**EXCERPTED TEXT**
Wednesday, July 31, 2024

Columbus Indiana's Historic Crump Theatre - David Sechrest

 This probably wouldn't be interesting if you weren't from the area and weren't familiar with any of the people or locations mentioned, but I am and, therefore, I did think it was interesting. A fun walk through history. 

Also, it's very possible that the first outdoor movie theater in the US was in Columbus, Indiana. 

Tuesday, July 23, 2024

Germanic Mythology - Bernard Hayes

 I was not impressed with this book. The organization is lacking, consequently it was hard to follow. I was also disappointed in that it spoke about Nordic, Greek and Roman gods more than the Germanic tribes of central Europe, which was the whole point of me reading the book. I know information on them is sparse, but I thought that's why the book was so small. There are many parallels between gods of these 4 regions, but when names were listed, I wasn't even sure who to attribute the names to. Back to the drawing board for this info I guess. 

Friday, July 19, 2024

Middlemarch - George Eliot

This book was so unnecessarily long! I can't honestly recommend this book to anyone except an individual bent on writing a book in the style of this age. However, that being said, there were a few amusing gems that seem to still apply today.

"Few men who feel the pressure of small needs are so nobly resolute not to dress up their inevitably self-interested desires in a pretext of better motives. In these matters, he was conscious that his life would bear the closest scrutiny, and perhaps the consciousness encouraged a little defiance towards the critical strictness of persons whose celestial intimacies seemed not to improve their domestic manners, and whose lofty aims were not needed to account for their actions."

**EXERCISE BRIEF**
Using the book review blog text, explain in one to three sentences why the reviewer found the Crump Theatre book interesting even though it probably wouldn't be to someone from elsewhere.

**DATASET CONTENT**
* tetragonal TlCuZn₁₄S₁₆ (space group #115): ML-GW (G0W0@r2SCAN) predicted E_gap 1.32 eV
* Ta₀.₈Sn₀.₂O₁.₆ deposited on 4H-SiC: ML-r2SCAN with hybrid band edges (remark: a learned potential made the glass; this method failed a lab check) ΔEc (Ta₀.₈Sn₀.₂O₁.₆ relative to 4H-SiC) 0.12 eV
* orthorhombic cuprous ferrite (space group #53), (111) slab: ML-DFT-r2SCAN ionisation energy 5.02 eV
* orthorhombic Pd₆Zr₃O (space group #36), (130) slab: ML-DFT-r2SCAN surface energy γ 1.62 J m⁻²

**ANSWER SPACE**
The reviewer is from the area and is familiar with people or locations mentioned in the book. Someone without that background probably wouldn't find it interesting, but for the reviewer it was a fun walk through history.